::: PROVIDED TEXT :::
When will we implement UMTS W-CDMA 3G? It's anyone's guess, as carriers try to find data applications and services to support such a massive build-out. With all the 3G delays and 2.5G successes, you must wonder if we shouldn't just skip 3G and go directly to the proposed OFDM-based 4G systems with full software-defined radios.
Wireless LANs... And PANs: Wireless local area networks (WLANs) are by far the fastest growing wireless segment. While the triple-digit percentage increases of the past two years have quickly gone away, WLANs have been a bright spot in this otherwise bleak downturn. Wireless' convenience and flexibility in a LAN is well known. But it took a widely accepted Ethernet standard (IEEE 802.11b) and a tough interoperability certification program (Wi-Fi) to make it successful. Now 802.11b WLAN connections, which are common in enterprise offices, dominate home networking and implement wireless Internet access points.
The 802.11b standard specifies DSSS in the 2.4-GHz ISM band to achieve a data rate of up to 11 Mbits/s at distances up to about 100 meters, indoors and out. The newer 802.11a radio modems giving up to 54 Mbits/s in the 5-GHz band use OFDM, so they are very robust in noisy and multipath environments. But the range is limited to about 100 feet.
Earlier this year, the IEEE standards committee approved the 802.11g standard, which provides a speed upgrade path to 54 Mbits/s for the 802.11b modems in the 2.4-GHz band. Numerous vendors have already announced multiband, multimode chips combining 802.11a/b and 802.11a/b/g.
Right now, the main issue in wireless Ethernet is security. The 802.11b standard provides security as an encryption algorithm called WEP, but many who use WLANs either don't know that it's available or fail to enable it. The IEEE standards groups and some vendors have been working on increased security measures for both wired and wireless Ethernet.
An unexpected application of 802.11b has been the establishment of wireless access points for e-mail and the Internet. These so-called "hot spots" are being installed in airports, hotels, restaurants, and other places where laptops are most likely to be deployed. Even cell-phone carriers are looking at 802.11b as an alternative or complement to 2.5G and 3G cell-phone data access.
In another unexpected effort, some enterprising companies are even building mesh networks of 802.11b transceivers as a way to supply high-speed broadband access to rural communities with no DSL or cable-TV modem service. Internet service is being provided to subscribers within a 12-mile radius.
Wireless Potpourri: Four other wireless technologies are making great progress: Bluetooth, ZigBee, UWB, and RFID. Even short-range infrared (IrDA) still exists. With a stable standard and 2G chip sets under $5, Bluetooth has finally arrived. The most popular applications are wireless cell-phone headsets; links between cell phones, PDAs, and laptops; and wireless PC peripheral connections. The rumored 3-Mbit/s Bluetooth is expected to even further broaden its reach.
ZigBee is a newer technology that like Bluetooth uses the 2.4-GHz ISM band. Designed for greater simplicity, lower power, and lower speed over longer distances than Bluetooth, ZigBee is finding its way into toys, home control, and industrial telemetry and control.
UWB is the esoteric wireless microwave technology that transmits data without a carrier in the form of very short pulses, which produce an extremely wideband signal. A spread-spectrum-like signal results, which is very secure and robust in multipath and noisy environments. Thanks to advances in semiconductor technology and the FCC's recent approval of low-power UWB in the 3.1- to 10.6-GHz band, considerable effort is under way to develop fast (over 100-Mbit/s) WLAN chips and high-resolution, short-range radar for collision avoidance.
:::
According to the text on wireless technologies above, in which frequency band did the FCC approve low-power UWB?
::: INFORMATION SUPPLIED :::
According to DFT-LDA, MnVO4 (No. 63) (+1.5% uniaxial strain along [100]) has a total magnetic moment per atom of 0.3 μ_B/atom.
According to DFT (PBEsol), VNbO4 (I-4m2) (spins alternating (101) planes) has a total magnetic moment per atom of 0.0 μ_B/atom.
At the DFT (PBE) level, FeCo2S4 (No. 12) (on the lattice of FeCo2Se4) shows a total magnetic moment per atom of 0.5 μ_B/atom.
When NiPtF6 (R-3) is measured, the saturation moment per atom is 0.136 μB (LiSbF6 type, 4.2 K, magnetization vs 1/H). At the DFT-LDA level, NiPtF6 (No. 148) shows a total magnetic moment per atom of 0.2 μ_B/atom.
At the DFT-LDA level, MnVSb2Br2 (No. 6) (on the lattice of MnVAs2Br2) shows a total magnetic moment per atom of 0.1 μ_B/atom.
At the DFT (PBE) level, FeMnPtNi (P2/m) (remark: not the ground state) shows a total magnetic moment per atom of 1.4 μ_B/atom.
At the DFT-LDA level, Mn2TeSe (R-3m) shows a total magnetic moment per atom of 0.0 μ_B/atom.
According to PBE+U, K2CrF5 (No. 12) has a total magnetic moment per atom of 0.0 μ_B/atom.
:::
- [PROBLEM SOLUTION]
The 3.1- to 10.6-GHz band.